Work order: This exercise calls for an exact transcription. Set down every record below.
..............................
First-principles data

We ran GGA-PBE on ClNi₃PY₂ (R3m, #160) and found that its DOS within ~0.2 eV of E_F is 0.506 states/eV per atom.
We ran MACE-MPA-0 (machine-learned potential) on Ga₂Pd₂ScTa (Pmc2₁, #26) (remark: without LO-TO splitting) and found that its highest optical phonon frequency at Γ is 247 cm-1.
When ordered CdS₀.₅Te₀.₅ (R3m, #160) is calculated with PET-OMat-S (machine-learned potential) (remark: without LO-TO splitting), the highest optical phonon frequency at Γ is 240 cm-1.
When YFe4Co3O12 (Im-3) is calculated with r²SCAN, the max. atomic spin moment m_s is 4.060 μB.
When Nb₂Se₆Zn (P4₂/mnm, #136) (at 8 GPa) is calculated with GGA-PBE, the volume per atom is 22 Å³ per atom.
We ran PET-MAD-S 1.6 (machine-learned potential) on Ta4WVC6 (P3m1) (-1.2% biaxial strain in the (0001) plane) and found that its strain energy per atom is 4.052 meV/atom and its mean biaxial stress (tension positive) is -5.026 GPa.
When AgK₂NbS₄ (Fddd, #70) is calculated with r2SCAN+rVV10, the hole eff. mass (directional harmonic avg.) is 1.433 m_e.
When GaNbO₆Sr₂ (Fm-3m, #225) is calculated with GGA-PBE, the volume per atom is 13 Å³ per atom.
We ran PBE+U on BaO₆V₂Y (P-1, #2) and found that its volume per atom is 12 Å³ per atom.
We ran PET-OMat-S (machine-learned potential) on GaAlSb2 (P3m1) (-3% biaxial strain in the (11-20) plane) and found that its softest optical mode frequency at q = 0 (negative if unstable) is 36.29 cm-1.
When O₅Ta₂ (Pmmn, #59) (-1.5% biaxial strain in the (010) plane, other dimensions held) is calculated with GGA-PBE, the mean NN distance is 1.931 Å, the minimum distance from Ta to its nearest neighbors is 1.904 Å and the longest Ta–X distance (X = first-shell neighbor) is 2.222 Å.
When Lu4Sb3P (Pm-3m) is calculated with GGA-PBE (remark: doubtful), the bulk modulus B_0 is 67 GPa.
When w-BN (+1.2% uniaxial strain along [1-100]) is calculated with revPBE, the electron effective mass is 0.43 m_e.
When MgCdZn2Te4 (P3m1) is calculated with GGA-PBE, the θ_D from the mean sound velocity is 185.8 K.
We ran Tersoff (force field) on Ge (P4₃2₁2, #96) (+2.4% uniaxial strain along [110], other dimensions held) (remark: without LO-TO splitting) and found that its highest optical phonon frequency at Γ is 283 cm-1. In the lab, unstrained Ge (diamond, Fd-3m) shows a highest zone-centre phonon of 300.6 cm⁻¹ (Raman).
We ran GGA-PBE on BaCO₃ (R3m, #160) and found that its lattice parameter a is 5.395 Å, its c lattice constant is 9.444 Å, its ρ is 4.130 g/cm^3 and its mean NN distance is 1.595 Å. When BaCO3 (Pnma) is measured, the density is 4.3 g/cm³ (synthetic).
We ran r2SCAN+rVV10 on InB2N3 (P-6m2) (on the lattice of GaB2N3) and found that its DOS within ~0.4 eV of E_F is 0.306 states/eV per atom.
We ran HSE06@PBE on Cd₂MgS₂Se (P3m1, #156) and found that its calculated band-gap energy is 2.0 eV.
We ran PBE+D3(BJ) on 2H-S₂Sn (P-3m1, #164) (+2% uniaxial strain along [1-100], other dimensions held) (remark: without LO-TO splitting) and found that its highest optical phonon frequency at Γ is 328 cm-1. In experiments on unstrained S2Sn (P-3m1), the highest zone-centre phonon is 339 cm⁻¹ (single crystal, room-temperature far-infrared reflectivity).
We ran GGA-PBE on Co₂NiSi₆ (Cmcm, #63) and found that its DOS within ~0.4 eV of E_F is 0.269 states/eV per atom and its energy difference ΔE with respect to the I4/mmm ordered configuration is -3.164 meV/atom.
When CaGa₂ (P6₃/mmc, #194) (+2% biaxial strain in the (0001) plane) is calculated with PET-OMat-S (machine-learned potential), the volume per atom is 22 Å³ per atom.
When GeHf₅N₈ (I-4, #82) (-0.75% biaxial strain in the (001) plane) is calculated with GGA-PBE, the perpendicular strain ε_⊥ along the (001) normal is 1.488 %.
We ran HSE06@PBE on rutile GeO₂ (P4₂/mnm, #136) and found that its calculated minimum direct energy gap is 3.760 eV. Measurements on it find a band gap of 4.68 eV (rutile).
When Ba2RuMnO6 (C2/m) is calculated with PBE+U, the volume per atom is 14 Å³ per atom.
..............................
Your response:
First-principles data

We ran GGA-PBE on ClNi₃PY₂ (R3m, #160) and found that its DOS within ~0.2 eV of E_F is 0.506 states/eV per atom.
We ran MACE-MPA-0 (machine-learned potential) on Ga₂Pd₂ScTa (Pmc2₁, #26) (remark: without LO-TO splitting) and found that its highest optical phonon frequency at Γ is 247 cm-1.
When ordered CdS₀.₅Te₀.₅ (R3m, #160) is calculated with PET-OMat-S (machine-learned potential) (remark: without LO-TO splitting), the highest optical phonon frequency at Γ is 240 cm-1.
When YFe4Co3O12 (Im-3) is calculated with r²SCAN, the max. atomic spin moment m_s is 4.060 μB.
When Nb₂Se₆Zn (P4₂/mnm, #136) (at 8 GPa) is calculated with GGA-PBE, the volume per atom is 22 Å³ per atom.
We ran PET-MAD-S 1.6 (machine-learned potential) on Ta4WVC6 (P3m1) (-1.2% biaxial strain in the (0001) plane) and found that its strain energy per atom is 4.052 meV/atom and its mean biaxial stress (tension positive) is -5.026 GPa.
When AgK₂NbS₄ (Fddd, #70) is calculated with r2SCAN+rVV10, the hole eff. mass (directional harmonic avg.) is 1.433 m_e.
When GaNbO₆Sr₂ (Fm-3m, #225) is calculated with GGA-PBE, the volume per atom is 13 Å³ per atom.
We ran PBE+U on BaO₆V₂Y (P-1, #2) and found that its volume per atom is 12 Å³ per atom.
We ran PET-OMat-S (machine-learned potential) on GaAlSb2 (P3m1) (-3% biaxial strain in the (11-20) plane) and found that its softest optical mode frequency at q = 0 (negative if unstable) is 36.29 cm-1.
When O₅Ta₂ (Pmmn, #59) (-1.5% biaxial strain in the (010) plane, other dimensions held) is calculated with GGA-PBE, the mean NN distance is 1.931 Å, the minimum distance from Ta to its nearest neighbors is 1.904 Å and the longest Ta–X distance (X = first-shell neighbor) is 2.222 Å.
When Lu4Sb3P (Pm-3m) is calculated with GGA-PBE (remark: doubtful), the bulk modulus B_0 is 67 GPa.
When w-BN (+1.2% uniaxial strain along [1-100]) is calculated with revPBE, the electron effective mass is 0.43 m_e.
When MgCdZn2Te4 (P3m1) is calculated with GGA-PBE, the θ_D from the mean sound velocity is 185.8 K.
We ran Tersoff (force field) on Ge (P4₃2₁2, #96) (+2.4% uniaxial strain along [110], other dimensions held) (remark: without LO-TO splitting) and found that its highest optical phonon frequency at Γ is 283 cm-1. In the lab, unstrained Ge (diamond, Fd-3m) shows a highest zone-centre phonon of 300.6 cm⁻¹ (Raman).
We ran GGA-PBE on BaCO₃ (R3m, #160) and found that its lattice parameter a is 5.395 Å, its c lattice constant is 9.444 Å, its ρ is 4.130 g/cm^3 and its mean NN distance is 1.595 Å. When BaCO3 (Pnma) is measured, the density is 4.3 g/cm³ (synthetic).
We ran r2SCAN+rVV10 on InB2N3 (P-6m2) (on the lattice of GaB2N3) and found that its DOS within ~0.4 eV of E_F is 0.306 states/eV per atom.
We ran HSE06@PBE on Cd₂MgS₂Se (P3m1, #156) and found that its calculated band-gap energy is 2.0 eV.
We ran PBE+D3(BJ) on 2H-S₂Sn (P-3m1, #164) (+2% uniaxial strain along [1-100], other dimensions held) (remark: without LO-TO splitting) and found that its highest optical phonon frequency at Γ is 328 cm-1. In experiments on unstrained S2Sn (P-3m1), the highest zone-centre phonon is 339 cm⁻¹ (single crystal, room-temperature far-infrared reflectivity).
We ran GGA-PBE on Co₂NiSi₆ (Cmcm, #63) and found that its DOS within ~0.4 eV of E_F is 0.269 states/eV per atom and its energy difference ΔE with respect to the I4/mmm ordered configuration is -3.164 meV/atom.
When CaGa₂ (P6₃/mmc, #194) (+2% biaxial strain in the (0001) plane) is calculated with PET-OMat-S (machine-learned potential), the volume per atom is 22 Å³ per atom.
When GeHf₅N₈ (I-4, #82) (-0.75% biaxial strain in the (001) plane) is calculated with GGA-PBE, the perpendicular strain ε_⊥ along the (001) normal is 1.488 %.
We ran HSE06@PBE on rutile GeO₂ (P4₂/mnm, #136) and found that its calculated minimum direct energy gap is 3.760 eV. Measurements on it find a band gap of 4.68 eV (rutile).
When Ba2RuMnO6 (C2/m) is calculated with PBE+U, the volume per atom is 14 Å³ per atom.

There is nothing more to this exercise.